Whether it influenced the Task Force or not, it would generate new ideas that would end up being used somewhere somehow.
I have the same concerns as the guys I’ve been reading on the NoBA site. We don’t need restructuring for its own sake.
I think we all agree that we need a resurgence in evangelism (with new approaches to evangelizing effectively in our generation – and for resourcing our churches) and we would all love to see more missions dollars getting to foreign countries. We all want to see the gospel spread and more churches planted in the “pioneer areas” (what’s the new term for that?). I’ve given some thoughts from my Bible belt perspective, but I would really love to hear what you guys would suggest.
I would like to see an alternate plan, offered not in a spirit of divisiveness, of course, but constructively. And if there were one, I think it would influence the thinking of the convention.
Derek Gentle, Pastor
Tallassee Baptist Church
2008 Moderator and current Pastor's Conference President
Elmore Baptist Association, AL
There are several aspects of the report that I would like to support. That is to say, I think that the task force perceived some of the weaknesses in the current system. Unfortunately many of their suggested solutions reflect a poor understanding of both the history of Southern Baptist work in the new convention areas as well as a lack of meaningful first-hand experience in those areas. This should hardly be surprising when you examine the make up of the group. The task force is heavy on pastors of big Southern churches (or their wives). There are three educators but none of them are missiologists—they are all senior administrators. There are two state execs but both are in the South. The one person connected to NAMB is a senior administrator who has never served as a field missionary. Only two people on the task force, both pastors, currently serve in new convention areas. And there is only one DOM represented. And although Tom Biles has served for many years as the Director of Missions for Tampa Bay, to his credit he brings many decades of excellent hands-on mission experience in Minnesota and Wisconsin. That’s one. Out of 23 people on the GCR Task Force there is not even a single token appointee who currently serves as a field missionary or missions strategist outside the South. Nor was there a single person connected to IMB represented.

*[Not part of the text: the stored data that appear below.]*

Computed properties of Ga3B5N6Sb2 (Pm)

Ga3B5N6Sb2 was built from Al3B5N6Sb2 (Pm; itself made from BN by substitution) by replacing Al by Ga.

How was it computed?
The geometry is from r2SCAN+rVV10 (VASP, 520 eV cutoff) under symmetry constraints. Values from rev-vdW-DF2 (VASP) follow a separate relaxation.

Computing times, on virtual CPUs of a shared Intel Xeon server
Method | k-points | One run
r2SCAN+rVV10 (VASP) | 7×6×5 | 4.2 min on 16 CPUs
rev-vdW-DF2 (VASP) | 7×6×5 | 3.3 min on 8 CPUs
HSE06 (VASP) | 8×6×6 | 3.1 h on 16 CPUs
One run is the wall time to compute the 16-atom cell from scratch, at fixed geometry with those k-points, plus any analysis of its bands, orbitals and charges, which differs between methods. HSE06 (VASP) takes its exact exchange from every second k-point along each axis.

A machine-learned potential finds that this structure, once disturbed, distorts and gains at least 182 meV per atom. The density of states is a broadened average over interpolated bands, and can be 20% or more from the value at the Fermi level itself.

Where are the atoms?
The crystal is monoclinic (Pm). Its primitive cell in POSCAR format:
Ga3B5N6Sb2
1.0
5.0512 0 0.013
0 6.1826 0
0.0012 0 6.8437
B N Ga Sb
5 6 3 2
Direct
0.0716 0.5 0.0574
0.956 0 0.0622
0.9489 0 0.4255
0.6804 0.5 0.8693
0.5679 0.5 0.2363
0.7723 0.5 0.06
0.808 0 0.2417
0.6745 0.5 0.4217
0.2212 0 0.4617
0.2263 0 0.0257
0.2619 0.5 0.2098
0.0357 0.5 0.4366
0.2953 0 0.7445
0.4396 0 0.245
0.7696 0 0.7422
0.2708 0.5 0.7604

What does the calculation predict?
Formation energy (eV/atom): r2SCAN+rVV10 gives −0.091, rev-vdW-DF2 gives −0.049
Volume per atom (Å³): r2SCAN+rVV10 gives 13.36, rev-vdW-DF2 gives 13.36
Density of states within 0.4 eV of E_F (states/eV per atom): r2SCAN+rVV10 gives 0.10, rev-vdW-DF2 gives 0.15

It has no band gap in r2SCAN+rVV10.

But these are capable people who see that something must change if the SBC is to avoid a continued decline into irrelevancy. They have identified some key issues. We are not reaching the big urban areas. We have barely scratched the surface in the handful of mega cities where a disproportionate percentage of Americans live. We are not planting enough churches to maintain our current percentage of the US population. And we are loosing the race to reach language groups. The famed 10-40 Window has been torn loose from its geographical moorings. The people of the Window are now our neighbors. And many of them represent cultures so foreign to our experience that we desperately need the expertise of our IMB strategy coordinators to help us reach these new neighbors.
The need to address these critical issues is reflected in the report. But the members’ lack of hands-on mission experience in the Northeast, Upper Midwest, and the West severely handicapped their ability to address this issues in appropriate ways—ways that demonstrate an appreciation for the strengths as well as the weakness of the system currently in place.

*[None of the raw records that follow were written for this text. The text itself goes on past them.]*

Hexagonal ZrMn6AlIn4Sn from first principles

This crystal was built from ZrMn6AlSn5 (P-6m2; itself a constructed crystal) by replacing 80% of the Sn by In in an ordered pattern.

r2SCAN: meta-GGA DFT (VASP), gave the structure
PBEsol: plane-wave DFT (VASP), relaxed for itself
PET-OMat-S: machine-learned potential, relaxed for itself

Computing times, on virtual CPUs of a shared Intel Xeon server
Method | k-points | One run
r2SCAN (VASP) | 7×7×4 | not given
PBEsol (VASP) | 7×7×4 | not given
PET-OMat-S | n/a | under 1 s on 1 CPU
PBEsol+DMFT (w2dynamics) | 8×8×4 | 12 min on 8 CPUs
One run is the wall time to compute the 13-atom cell from scratch, at fixed geometry with those k-points, plus any analysis of its bands, orbitals and charges, which differs between methods. DMFT's k-points and times are for primitive cells, which can have fewer atoms, and one run covers its bands and all the iterations of its loop.

r2SCAN tends to overstate a metal's moments. The formation energy's elemental references include antiferromagnetic fcc Mn. Bulk ZrMn6AlIn4Sn was computed with parallel spins. At its relaxed geometry under PBEsol, one antiparallel start ends about 40 meV per magnetic atom higher, and no other order was tried. That test may not hold for r2SCAN, which finds much larger moments.

Property | Method and value
Formation energy (eV/atom) | r2SCAN gives −0.127, PBEsol gives 0.022, PET-OMat-S gives −0.006
Spin moment per atom (μB) | r2SCAN gives 1.59, PBEsol gives 0.98
Volume per atom (Å³) | r2SCAN gives 18.61, PBEsol gives 16.32, PET-OMat-S gives 17.21
Bulk modulus (GPa) | PET-OMat-S gives 75

It has no band gap in r2SCAN. Dynamical mean-field theory (PBEsol+DMFT in w2dynamics; U = 6 eV and J = 0.76 eV on Mn d) describes the paramagnet at 600 K. Such results depend on U and J. The paramagnet is a bad metal, in which d electrons of Mn scatter too strongly to form quasiparticles, so it has no mass enhancement. It has unscreened d moments of up to 3.3 μB.

At 0 K, PET-OMat-S finds no imaginary vibration in a supercell of 52 atoms. Its r2SCAN energy of mixing from ZrMn6AlSn5 and ZrMn6AlIn5 in the P-6m2 structure is +14 meV/atom.

The crystal is hexagonal (P-6m2). Its primitive cell in extended XYZ format, in Å:
13
Lattice="5.521 0 0 -2.7605 4.7813 0 0 0 9.1644" pbc="T T T"
Al 0 3.188 0
Mn 1.355 2.405 2.166
Mn -1.355 2.405 6.999
Mn 0 4.753 2.166
Mn 1.355 2.405 6.999
Mn -1.355 2.405 2.166
Mn 0 4.753 6.999
Zr 0 0 0
In 0 3.188 4.582
In 2.761 1.594 0
In 0 0 3.038
In 0 0 6.126
Sn 2.761 1.594 4.582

I wholeheartedly endorse the call to make reaching the big urban centers a top priority. The Apostle Paul modeled a similar urban bias. Reach those big cities and you will reach the continent. Money—lots of money—is one key component. But there is another requirement that is even more important. We must begin to develop urban missionaries. These are people who are skilled in cross-cultural missions and who have a real love for the city. Such people are rare in the SBC today. They always have been. We still cling to our denomination’s rural roots. Developing such missionaries will demand at least a generation of concerted effort.

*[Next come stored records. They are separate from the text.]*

Crystal record: CrMnB8 (P2/m)

CrMnB8 was modelled from CrFeB8 (P2/m; itself made from CrB4 by substitution) by replacing Fe by Mn.

Method
Structure relaxed by PBEsol in the program VASP. Also run on that structure: LDA (GPAW). Relaxed separately: the machine-learned potential PET-OMat-S.

Computing times, on virtual CPUs of a shared server
Method | k-points | One run
PBEsol (VASP) | 8×12×7 | not given
LDA (GPAW) | 8×12×7 | 4.8 min on 8 CPUs
PET-OMat-S | n/a | under 1 s on 1 CPU
One run is the wall time to compute the 10-atom cell from scratch, at fixed geometry with those k-points, plus any analysis of its bands, orbitals and charges, which differs between methods.

The density of states is a broadened average over interpolated bands, and can be 20% or more from the value at the Fermi level itself. The formation energy's elemental references include antiferromagnetic fcc Mn. The spins were started parallel, and another order may lie lower.

Structure
The crystal is monoclinic (P2/m). Its primitive cell in JSON:
{"lattice_angstrom": [[4.6268, 0.0, 0.0084], [0.0, -2.8724, 0.0], [0.019, 0.0, -5.3917]], "species": ["B", "B", "B", "B", "B", "B", "B", "B", "Cr", "Mn"], "fractional": [[0.6653, 0.5, 0.8689], [0.3347, 0.5, 0.1311], [0.1638, 0.0, 0.6316], [0.8362, 0.0, 0.3684], [0.732, 0.5, 0.1811], [0.268, 0.5, 0.8189], [0.2296, 0.0, 0.3164], [0.7704, 0.0, 0.6836], [0.5, 0.5, 0.5], [0.0, 0.0, 0.0]]}

Properties
Property | PBEsol | PET-OMat-S | LDA
Formation energy (eV/atom) | −0.344 | −0.281 | n/a
Spin moment per atom (μB) | 0.06 | n/a | 0.04
Volume per atom (Å³) | 7.17 | 7.27 | n/a
Bulk modulus (GPa) | n/a | 261 | n/a
Density of states at E_F (states/eV per atom) | 0.21 | n/a | 0.27

It has no band gap in PBEsol, and the states at the Fermi level are mainly Mn d, Cr d and B p.

Stability
At 0 K, PET-OMat-S finds no imaginary vibration in a supercell of 80 atoms.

Church planting is definitely the key to reversing the denomination’s decline in baptisms. That is a much a need in many areas of the South as it is in the North and West. And that church planting must be wed to serious missions and stewardship education if we are to have the financial resources to work in the high-cost urban centers.
Finally I have advocated for years that IMB strategy coordinators be allowed to consider members of their given people groups in the US as part of their responsibility. This will help both our domestic and our foreign mission enterprises. The key to reaching Mogadishu may well be living in Minneapolis. But such changes must be done with the active involvement of our state and association partners and must not diminish the strategy coordinator’s priority of reaching those people groups abroad.
I've just got a second, but I'll try to post more later. The Main problem we have in our communication. We don't have enough of it. NAMB already has strategic Focus cities. The problem with Big churches is that they rarely are involved on the local associational level. Often they volunteer their big buildings for large events past that not a lot. All the stuff on NAMB was bull. We need a new president and you don't tie his hands before it happens. I believe that they already have the IMB president in mind thus all the love from the Task Force. NAMB needs a new president and that is their problem. I agree we need more evangelism in our churches. All I saw was a bunch of fluff. I hate sounding like this these Task force guys are quality guys don't get me wrong, but did we put them together to make budget cuts?